Etihad not planning to use cash pile for new planes
Etihad Airways CEO James Hogan has dashed Boeing and Airbus’s hopes of a spending spree by the Abu Dhabi airline following its success in raising $700 million in investment capital.
Etihad said last month that some of the cash raised from institutional investors would go on investment in fleet for itself and the string of partner airlines in which it has acquired share stakes.
But it now seems that meant investment of the kind Alitalia is now undertaking to fit out its first class cabins with leather from luxury furniture maker Poltrona Frau — rather than new planes.
Hogan told a press conference in Rome that the company was focusing on ensuring its own and its partners’ fleets were used as efficiently as possible.
And he dismissed speculation about possible deals at next month’s Dubai airshow.
“We are not doing any deals on aircraft at the airshow,” Hogan said on the sidelines of a press conference called to reassure an Italian audience that Etihad’s plans for reviving Alitalia remain on track, despite disappointing first-half results and the shock departure of its chief executive last month.
Hogan said Etihad had completed its fleet planning up to 2040 with major deals done in 2008 and 2013.
“If you go back and look at the deals we signed in 2008 and 2013 you will see that we signed firm orders, we signed options and purchase rights.
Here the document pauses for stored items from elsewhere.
Relaxed structures: Fm-3m BaSe(100) on Fm-3m MgO(100)

2 cells of BaSe(100) on 5 of MgO(100), with [010] along [01-3]; the film is strained by +0.1% and +0.1% in the plane and +0.2% along its normal. The learned potential PET-MAD placed the film on the substrate, for up to three pairs of terminations. DFT then relaxed up to 6 Å on each side of the interface, with the rest of the substrate held and the rest of the film rigid, and the same atoms of each slab alone.

The interface (12 Ba, 45 Mg, 45 O and 12 Se atoms), relaxed in r2SCAN+rVV10:
114
Lattice="2.9591 5.9181 0 -5.9181 2.9591 0 0 0 50.4" pbc="T T F"
O -1.482 1.479 7.006
Mg -2.962 2.959 7.022
Mg -0.003 2.959 7.022
O -4.441 4.438 7.006
O -1.482 4.438 7.006
O 1.477 4.438 7.006
Mg -2.962 5.918 7.022
Mg -0.003 5.918 7.022
Mg 2.956 5.918 7.022
O -1.482 7.397 7.006
Mg -1.482 1.479 9.11
O -2.962 2.958 9.129
O -0.003 2.959 9.129
Mg -4.441 4.439 9.11
Mg -1.482 4.439 9.11
Mg 1.477 4.439 9.11
O -2.962 5.918 9.129
O -0.003 5.918 9.129
O 2.956 5.918 9.129
Mg -1.482 7.397 9.11
O -1.481 1.479 11.222
Mg -2.961 2.959 11.205
Mg -0.002 2.959 11.205
O -4.44 4.438 11.222
O -1.481 4.438 11.222
O 1.478 4.438 11.222
Mg -2.961 5.918 11.205
Mg -0.002 5.918 11.205
Mg 2.957 5.918 11.205
O -1.481 7.397 11.222
O 0 0 13.305
Mg -1.48 1.48 13.305
O -2.959 2.959 13.305
O 0 2.959 13.305
Mg -4.439 4.439 13.305
Mg -1.48 4.439 13.305
Mg 1.48 4.439 13.305
O -2.959 5.918 13.305
O 0 5.918 13.305
Mg -1.48 7.398 13.305
Mg 0 0 15.397
O -1.48 1.48 15.397
Mg -2.959 2.959 15.397
Mg 0 2.959 15.397
O -4.439 4.439 15.397
O -1.48 4.439 15.397
O 1.48 4.439 15.397
Mg -2.959 5.918 15.397
Mg 0 5.918 15.397
O -1.48 7.398 15.397
O 0 0 17.49
Mg -1.48 1.48 17.49
O -2.959 2.959 17.49
O 0 2.959 17.49
Mg -4.439 4.439 17.49
Mg -1.48 4.439 17.49
Mg 1.48 4.439 17.49
O -2.959 5.918 17.49
O 0 5.918 17.49
Mg -1.48 7.398 17.49
O -1.479 1.477 19.593
Mg -2.954 2.955 19.588
Mg -0.004 2.963 19.589
O -4.439 4.439 19.585
O -1.479 4.441 19.592
O 1.477 4.439 19.593
Mg -2.955 5.923 19.588
Mg 0.001 5.918 19.596
Mg 2.955 5.914 19.589
O -1.477 7.398 19.592
Mg -4.44 4.439 21.649
Mg -1.496 1.471 21.709
O -2.954 2.947 21.677
O -0.004 2.971 21.683
Mg -1.461 4.445 21.707
Mg 1.472 4.457 21.709
O -2.948 5.924 21.678
O 0.001 5.917 21.727
O 2.946 5.914 21.683
Mg -1.472 7.381 21.706
Mg 0.011 0.044 23.746
Mg -3.002 2.966 23.728
Mg 0.042 2.951 23.745
O -4.435 4.441 23.667
Mg -2.962 5.877 23.729
O -1.474 1.517 23.881
O -1.491 4.399 23.866
O 1.52 4.429 23.885
O -1.516 7.406 23.864
Mg -0.005 5.917 24.05
Ba -1.553 2.916 26.939
Se -0.074 5.882 26.95
Ba -3.043 7.359 26.938
Se -4.523 4.395 26.96
Se -1.558 2.92 30.205
Ba -4.518 4.398 30.219
Ba -0.079 5.879 30.211
Se -3.039 7.357 30.205
Ba -1.559 2.92 33.518
Se -4.518 4.399 33.518
Se -0.079 5.879 33.518
Ba -3.038 7.358 33.518
Se -1.559 2.92 36.831
Ba -4.518 4.399 36.831
Ba -0.079 5.879 36.831
Se -3.038 7.358 36.831
Ba -1.556 2.92 40.149
Se -4.517 4.4 40.144
Se -0.079 5.879 40.144
Ba -3.035 7.359 40.149
Se -1.558 2.916 43.402
Ba -4.517 4.394 43.377
Ba -0.078 5.874 43.377
Se -3.037 7.354 43.402

The strained slab of Fm-3m BaSe(100) alone (12 Ba and 12 Se atoms), relaxed in r2SCAN+rVV10:
24
Lattice="2.9591 5.9181 0 -5.9181 2.9591 0 0 0 30.24" pbc="T T F"
Ba -1.558 2.917 6.918
Se -4.517 4.398 6.893
Se -0.078 5.878 6.893
Ba -3.038 7.356 6.918
Ba -4.518 4.401 10.146
Ba -0.079 5.88 10.146
Se -1.56 2.922 10.151
Se -3.039 7.361 10.151
Ba -1.559 2.922 13.464
Se -4.518 4.402 13.464
Se -0.08 5.881 13.464
Ba -3.039 7.361 13.464
Se -1.559 2.922 16.776
Ba -4.518 4.402 16.776
Ba -0.08 5.881 16.776
Se -3.039 7.361 16.776
Ba -1.556 2.923 20.094
Se -4.518 4.402 20.089
Se -0.079 5.882 20.089
Ba -3.036 7.361 20.094
Se -1.558 2.919 23.347
Ba -4.517 4.397 23.322
Ba -0.079 5.876 23.322
Se -3.038 7.357 23.347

In our portfolio, our order book we have what we need,” the Australian executive said.
Hogan said he saw Alitalia’s long-haul fleet rising from 24 currently to 40, and “why not 50” over the medium term.
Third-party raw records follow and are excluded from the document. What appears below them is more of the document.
Relaxed surfaces of Al5Mn4Sn (P4/nmm)

Miller indices refer to the conventional cell with roughly a = 3.9 Å, c = 20.1 Å. A slab's termination, or an adsorbate's site, needn't be the most stable one. Unless it was free, the lattice is the bulk crystal's, which may come from another functional.

A (001) slab (10 Al, 8 Mn and 2 Sn atoms), relaxed in RPBE:
20
Lattice="3.9381 0 0 0 3.9381 0 0 0 32.8296" pbc="T T F"
Sn 1.969 0 7.168
Al 0 0 9.397
Al 1.969 1.969 9.397
Mn 1.969 0 11.153
Mn 0 1.969 11.168
Al 0 0 12.908
Al 1.969 1.969 12.908
Mn 0 1.969 14.645
Mn 1.969 0 14.668
Al 0 0 16.415
Al 1.969 1.969 16.415
Mn 1.969 0 18.184
Mn 0 1.969 18.161
Al 0 0 19.921
Al 1.969 1.969 19.921
Mn 1.969 0 21.662
Mn 0 1.969 21.676
Al 0 0 23.433
Al 1.969 1.969 23.433
Sn 0 1.969 25.661

A (001) slab with Cl added as an adsorbate (20 Al, 1 Cl, 16 Mn and 4 Sn atoms, net moment 0.3 μB), relaxed in RPBE with the first 34 atoms held:
41
Lattice="3.9381 3.9381 0 -3.9381 3.9381 0 0 0 32.8296" pbc="T T F"
Sn -1.969 3.938 5.918
Sn 1.969 3.938 5.918
Al 0 0 8.147
Al -1.969 1.969 8.147
Al 1.969 1.969 8.147
Al 0 3.938 8.147
Mn 0 1.969 9.918
Mn -1.969 3.938 9.903
Mn 1.969 3.938 9.903
Mn 0 5.907 9.918
Al 0 0 11.658
Al -1.969 1.969 11.658
Al 1.969 1.969 11.658
Al 0 3.938 11.658
Mn 0 1.969 13.395
Mn -1.969 3.938 13.418
Mn 1.969 3.938 13.418
Mn 0 5.907 13.395
Al 0 0 15.165
Al -1.969 1.969 15.165
Al 1.969 1.969 15.165
Al 0 3.938 15.165
Mn 0 1.969 16.911
Mn -1.969 3.938 16.934
Mn 1.969 3.938 16.934
Mn 0 5.907 16.911
Al 0 0 18.671
Al -1.969 1.969 18.671
Al 1.969 1.969 18.671
Al 0 3.938 18.671
Mn 0 1.969 20.426
Mn -1.969 3.938 20.412
Mn 1.969 3.938 20.412
Mn 0 5.907 20.426
Al 0 0.006 22.143
Al -1.964 1.969 22.143
Al 1.963 1.969 22.142
Al 0 3.932 22.142
Sn 0.001 5.908 24.313
Sn -0.001 1.968 24.396
Cl 0.012 5.919 26.74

But for the moment, any expansion in the Italian carrier’s long-haul network will mean making better use of its own planes and leasing extra capacity from Etihad, which has a 49 percent stake after rescuing Alitalia from bankruptcy last year.
“Each airline orders their own aircraft,” Hogan said of the kind of relationship Etihad has with India’s Jet Airways, Air Berlin, Air Serbia and Air Seychelles, as well as Alitalia.
“What we have is the capability to move aircraft into other airlines because the deals we signed with both Boeing and Airbus means we can move them across.
“Normally airlines do their own specific deal because they are confidential agreements but because we invested in these other airlines we are able to move both aircraft and engines across the group.”
The revamp of Alitalia’s cabins and service at the front end of its planes is projected to cost 170 million euros over the next 12 months and is part of a broader investment program of 280 million euros which will include new financial and organizational systems and a refurb of its passenger lounges worldwide.
This will account for over half of the cash it has raised this year through a 375 million euro bond issued in July and its share of the Etihad cash call (123 million dollars).
In theory, Alitalia could soon be in a position to buy new planes but that looks unlikely with Hogan stressing its fleet was relatively young at an average age of eight years per aircraft and the company still losing money.